AI Platforms and CNCF Ecosystem¶
Modern AI systems rely on a complex ecosystem of tools, platforms, and hardware that work together to manage data, train models, deploy services, and scale workloads.
This chapter provides a high-level understanding of the major components that make up the AI platform landscape.
Example Tools¶
| Category | Tool | Purpose |
|---|---|---|
| Workflow orchestration | Airflow, Argo | Schedule and manage jobs |
| Pipeline & MLOps | Kubeflow | End-to-end ML pipelines |
| Experiment tracking | MLflow | Track runs, params, metrics |
| Distributed data/compute | Apache Spark | Large-scale data processing |
CNCF MLOps Toolchains¶
The Cloud Native Computing Foundation (CNCF) ecosystem provides open-source tools that cover the full machine learning lifecycle. These tools help teams automate workflows, track experiments, orchestrate training jobs, and deploy models at scale.
Airflow – Workflow Orchestration¶
- A powerful scheduler for managing end-to-end ML pipelines
- Defines tasks as DAGs (Directed Acyclic Graphs)
- Commonly used for data ingestion, preprocessing, and batch ML workflows
- Integrates with cloud storage, databases, and compute services

MLflow – Experiment Tracking & Model Registry¶
- Tracks experiments, hyperparameters, metrics, and artifacts
- Provides a standardized format for packaging ML models (MLflow Models)
- Includes a model registry for versioning and promoting models to production
- Framework-agnostic (works with PyTorch, TensorFlow, XGBoost, etc.)

• What the task requires
According to the supplied text on AI platforms and the CNCF ecosystem, in what form does Airflow define tasks?

• Supplied entries
First-principles data

- tetragonal Fe₂PtNi₃(110) surface [P4/mmm], 3.6 Å slab: PBEsol work function Φ 4.99 eV
- tetragonal SnCuO₂ [P4mm]: PBE+D3(BJ) lattice parameter along the a axis 3.847 angstrom, c 4.131 angstrom, ρ 5.818 g/cm^3, average nearest-neighbor distance 2.032 angstrom, mean interlayer d-spacing 4.131 angstrom
- orthorhombic IrSbS [Pmn2₁]: LDA lattice parameter along the a axis 3.828 angstrom, unit-cell parameter b 4.880 angstrom, c 5.993 angstrom, ρ 10.27 g/cm^3, average nearest-neighbor distance 2.432 angstrom, shortest interatomic distance d_min 2.384 angstrom; vs experiment: IrSbS (pyrite type, P213): density 10.45 g/cm³ (298 K, ordered, X-ray density)
- Pb5S4Te [I4/m], neutral Te-on-S antisite, 30-atom cell, from the pure elements: PBEsol E_f 0.53 eV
DFT results

Within PBEsol+DMFT, Ni2ZrSi2 [I4/mmm, No. 139] (+1.2% biaxial strain in the (001) plane) is found to have a calculated bandgap of 0.0 eV.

• Task output
As DAGs (Directed Acyclic Graphs).